A Red-Shouldered Hawks’ Nest
By Doug Pifer
We’ve been watching a number of live cams of hawk, eagle and owl nests online. But it’s even more exciting to watch a pair of raptors nesting live from our own home.
Our property is part of the home territory of a pair of red-shouldered hawks. They seem to go about their business undisturbed by us. They use our pasture fences as hunting perches. Sometimes they just rest there with their buff colored breast feathers fluffed out. During the past six months we’ve grown used to hearing their calls and seeing them fly by with their black and white checkered wings and black-banded tails.
Towards winter’s end we noticed the hawks became more vocal. Sometimes they perched next to each other. They soared together, diving at each other and calling. My wife started saying they must have a nest nearby.
We learned the whereabouts of the nest in early March—it had been before our eyes all the time. We saw one hawk fly up to another one perched on the limb of a very tall sycamore that adjoins our property. Through the kitchen binoculars I saw them briefly mate. As they sat together afterwards, it was easy to see the male hawk was slightly smaller and trimmer than his mate, although they were colored exactly alike. It would be hard to distinguish them unless they were side by side. Both had the bright rufous patch at the bend of the wing that gives them their name. They had matching raptor expressions with short, hooked bills and piercing dark eyes.
Focusing the binoculars for a better look, we suddenly spied the nest right beside them. It was a cluster of surprisingly small twigs and branches about the size and shape of a big mixing bowl, hidden in the crotch of the sycamore among its white mottled limbs.
In the weeks since, we’ve heard them call repeatedly from the tree. If my chores take me into the nearby fields they often protest. The other day through the binoculars we saw fresh greenery lining the nest, absolute proof that the nest was active. Many kinds of birds, including raptors, carry fresh greenery to line their nests throughout the time they incubate their eggs and feed their young. Nobody knows exactly why.

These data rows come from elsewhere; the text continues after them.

First-principles data

Calculations on Be1 C1 N2 [I-4m2] (10 GPa) with TPSS yield a calculated E_g (direct) of 3.961 eV.
With GW (G0W0@r2SCAN), we obtain for MgSnO3 (magnesium tin oxide) [P2_1/m] (lattice parameters set to MgGeO3 values) a calculated E_g (direct) of 3.876 eV.
Calculations on Sr4Sb2O [I4mm] (on the lattice of Sr4Bi2O) with r2SCAN meta-GGA yield a calculated E_g (direct) of 1.525 eV.
With DD-r2SCANH, we obtain for ScLu2AlO6 [C2/m] (on the lattice of ScIn2AlO6) a calculated E_g (direct) of 6.561 eV.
First-principles data

Within r2SCAN, Al$_{4}$Mg$_{5}$Na$_{2}$P$_{8}$ (#1) is found to have a calculated band gap of 2.0 eV. Al$_{2}$Ca$_{2}$Ge$_{2}$Te (#186) was studied in HSE06, where its calculated band gap equals 0.3 eV. Within r²SCAN+rVV10, α-quartz O$_{2}$Si (#154) is found to have a calculated band gap of 6.6 eV. In experiments on it, the band gap is 9.0 eV (quartz, approximate). BeIr$_{10}$Zn$_{9}$ (#8) was studied in r2SCAN, where its calculated band gap equals 0.0 eV. Ba$_{9}$Ni$_{4}$O$_{27}$Sn$_{5}$ (#166) was studied in HSE06, where its calculated band gap equals 3.3 eV. Within HSE06, wurtzite BrLi (#186) is found to have a calculated band gap of 6.2 eV. Measurements on BrLi (Fm-3m) find a band gap of 7.9 eV. CsRb2CaH5 (Immm) was studied in G0W0 with spin-orbit coupling, where its calculated band gap equals 5.7 eV. NiO$_{4}$Zn$_{2}$ (#91) was studied in r²SCAN+U, where its calculated band gap equals 1.0 eV.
Simulation summary

[r2SCAN] Ti3Cr3SbAs2 (P-62m): energy of formation = -0.5 eV per atom
[r2SCAN] Pt5TlAs (P4/mmm): density = 17.77 g/cm³, energy above competing phases = 15 meV/atom, cohesive energy = 4.94 eV/atom, states at Fermi level = 0.17 per eV per atom
[r²SCANh] MgHgF3 (R-3m): theoretical band gap = 2.8 eV
[r²SCAN+D4] LaTeBr (Pnma): energy to give off solid Br = 2.55 eV per Br atom, mass that the first step gives off as Br = 23.1 %
[r2SCAN] Sr2CoSbO6 (P21/c): density = 6.06 g/cm³, energy above competing phases = 29 meV/atom, cohesive energy = 5.02 eV/atom
[HSE06] Hg2RhTaO6 (R-3): theoretical least direct gap = 2.92 eV
[r2SCAN] Cu3Au-type VPt3: density = 17.83 g/cm³, energy above competing phases = -29 meV/atom, cohesive energy = 5.95 eV/atom, states at Fermi level = 0.95 per eV per atom
[PBE] Ni2CoGa (I4/mmm): net moment = 0.5 μB per atom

First-principles data

At the HSE12 level, palladium at the scandium position (Pd_Sc) in thortveitite-type scandium pyrosilicate (substitution level 1/8) (remark: doubtful) shows a calculated largest energy gap near the Fermi level of 2.965 eV.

Later that evening we observed the nest through the spotting scope. Dark raptor eyes peered from the softly feathered face at the nest in the big sycamore tree. Once I saw her gape her mouth, opening bright yellow behind the dark hooked bill, and call out.
My wife looked through the scope and saw the pair switch nest duty. One flew up to the nest and the other soon flew off. Another time one hawk flew off the nest and down into the dense cedars. Was it after prey or more evergreens to line the nest?
We expect to learn much from “our” nesting hawks.